Tutorial: The Flitter CLI

The Flitter CLI

By default, Flitter ships with the flitter-cli package, which enables use of the ./flitter command. This command is designed to aid development on Flitter. This command should only be run from the root of the application, as it depends on relative paths.

Run a Deployment

./flitter deploy <deployment name>

Flitter units can define special functions called deployments. These deployments are designed to be one-time, non-reversible functions that set up the unit's necessary files and configuration, etc. For example, the flitter-auth package provides the auth deployment which creates the controllers, models, views, and middleware to enable Flitter's auth provider.

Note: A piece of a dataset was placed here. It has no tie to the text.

DFT results

Calculations on B3AlP2Sb2 (P3m1) with HISS yield a calculated band gap of 0.89 eV. With rSCAN, we obtain for CdIn2SiN4 (I-42m) (at 10 GPa) a calculated smallest direct gap of 1.512 eV. Calculations on rhombohedral TiZn3Ga3 (R-3m) with PBEsol yield a formation energy of -0.22 eV/atom. Calculations on monoclinic HfTaZrSi6 (P2) with PBEsol yield a bulk modulus of 162 GPa. Calculations on BaMg7O8 (P-6m2) with PBEsol yield a mean electronic relative permittivity of 3.923 and a long-wavelength refractive index (mean over directions) of 1.981. With PBEsol, we obtain for triclinic ordered MgSn0.75Ge0.25P2 (P1) a hole mass (harmonic mean over directions) of 0.342 m_e, a shear modulus (Hill average) of 26.11 GPa, a Young's modulus (Hill average) of 68.64 GPa, a Poisson's ratio (Hill average) of 0.315 and a longitudinal speed of sound in a polycrystal of 5.383 km/s. With PBEsol, we obtain for tetragonal Fe6TlGe (P4/mmm) a formation energy of 0.13 eV/atom. With HISS, we obtain for MgZn2SSe2 (Cmc21) a volume of 22.7 Å³/atom. Calculations on tetragonal TaRhNi2 (P4/mmm) with SCAN (remark: doubtful: it includes the strain energy of another functional's geometry) yield a formation energy of -0.45 eV/atom. With r2SCAN, we obtain for trigonal Mg3CdZn2S6 (P3m1) (remark: without LO-TO splitting) a highest zone-center phonon of 406 cm-1. Calculations on tetragonal HfTaGa (P4/nmm) with SG4 yield a volume of 18.2 Å³/atom. With r2SCAN+D3(BJ)-ATM, we obtain for RbPtO6Cl (P312) (remark: doubtful) a hole mass (harmonic mean over directions) of 6.522 m_e. With PBEsol, we obtain for cubic CaLaCdCu (F-43m) a formation energy of -0.17 eV/atom. Calculations on orthorhombic Nb2Pd3 (Immm) with WC yield a calculated band gap of 0.00 eV. With SCAN, we obtain for NbZrTi2N4 (Pmm2) a density of states within about 0.2 eV of the Fermi level of 0.440 states/eV per atom. Experiment gives MgIn (P4/mmm) a volume of 23.03 Å³/atom (diffraction). Calculations on L10 MgIn with r2SCAN yield a volume of 22.6 Å³/atom. Calculations on rhombohedral AlCoF6 (R-3) with PBEsol yield a lowest optical phonon at the zone centre (negative if imaginary) of 109.6 cm⁻¹. With HSE06, we obtain for MgTlF3 fluoroperovskite a calculated band gap of 5.26 eV. With optB88-vdW, we obtain for tetragonal BaWO4 a volume of 16.8 Å³/atom. Calculations on rhombohedral MgY4Zn2Al (R-3m) with PBEsol yield a resistivity at 300 K of 55.7 μΩ cm. With r2SCAN, we obtain for orthorhombic ordered CsSnCl2.5I0.5 (Amm2) (remark: without LO-TO splitting) a highest zone-center phonon of 258 cm-1. Calculations on cubic LaScAl2 (Fm-3m) with vdW-DF3-opt1 yield a volume of 22.8 Å³/atom. Calculations on trigonal ordered CuAl0.5Ga0.5O2 (P-3m1) ((1,1) superlattice) with r2SCAN yield an electron effective mass of 0.56 m_e. With LC-ωPBE, we obtain for monoclinic Li2CaI4 (C2/m) a volume of 36.4 Å³/atom. With DD-r2SCANH, we obtain for cubic Hf3SnO8 (P-43m) a calculated smallest direct gap of 6.673 eV. Calculations on cubic NiRhAl2 (Fm-3m) with PET-OMat-S (machine-learned potential) yield a bulk modulus of 171 GPa. With HSE06, we obtain for rhombohedral Ga3AlN3P (R3m) (+2% biaxial strain in (0001), no Poisson relaxation) a calculated band gap of 0.97 eV. With PBEsol, we obtain for tetragonal Pb2HfO4 (P4_2/mbc) (remark: without LO-TO splitting) a highest zone-center phonon of 637 cm-1. In the lab, Mg2Si (Fm-3m) shows a formation enthalpy of -67 kJ/mol. With r2SCAN, we obtain for hexagonal Mg2Si (P-62m) a formation energy of -0.11 eV/atom. Calculations on cubic LiYPtPb (F-43m) with MS2 yield a hole mass (harmonic mean over directions) of 0.211 m_e. Calculations on tetragonal LaLuCu2O2Se2 (P4mm) (-2% isotropic strain within the (100) plane) with PBEsol (remark: without LO-TO splitting) yield a highest zone-center phonon of 502 cm-1. Calculations on orthorhombic Zn3Al (Cmmm) with AM05 yield a mean Fermi velocity of 13.88 10⁵ m/s, a shear modulus (Hill average) of 44.31 GPa, a Young's modulus (Hill average) of 117.8 GPa, a Drude plasma energy (mean over directions) of 11.03 eV, a resistivity times mean free path, ρλ (mean over directions) of 6.212 10⁻¹⁶ Ω m² and a transverse speed of sound in a polycrystal of 2.603 km/s.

Create a New File From a Template

./flitter new <template name> <file name>

Flitter units can also define templates for files that are used regularly in Flitter. For example, libflitter provides several templates like the controller, model, config, and router templates, which create the respective <file name> in the base directory corresponding to the type of file you are generating.

Launch the Flitter Shell

./flitter shell

Sometimes, when you're developing a feature for your app, it's useful to be able to test things out and interact with Flitter directly, without having to interact with Flitter through a web-browser. As such, this command will start an interactive prompt that has access to the entire Flitter context. It behaves just like an interactive Node prompt, but it is started from within Flitter, so you can access all the same resources that your app can directly.

Note: The ability to use await commands in the shell is super useful for testing things in Flitter, since most things in Flitter happen async. If you are using a new enough version of Node, you can start the Flitter shell with await support like so:

node --experimental-repl-await flitter shell

Upgrade Flitter In-Place (experimental)

./flitter flap

Flitter Flap is an experimental migration tool designed to help keep Flitter applications up-to-date even after they're deployed. Once Flitter's core packages are updated via Yarn, you can use Flap to run any migrations those packages provide. These will make changes to the core Flitter file structure/syntax to keep your app up to date with the latest Flitter core. This feature is relatively new and is a work in progress. It is not recommended for most apps at this time.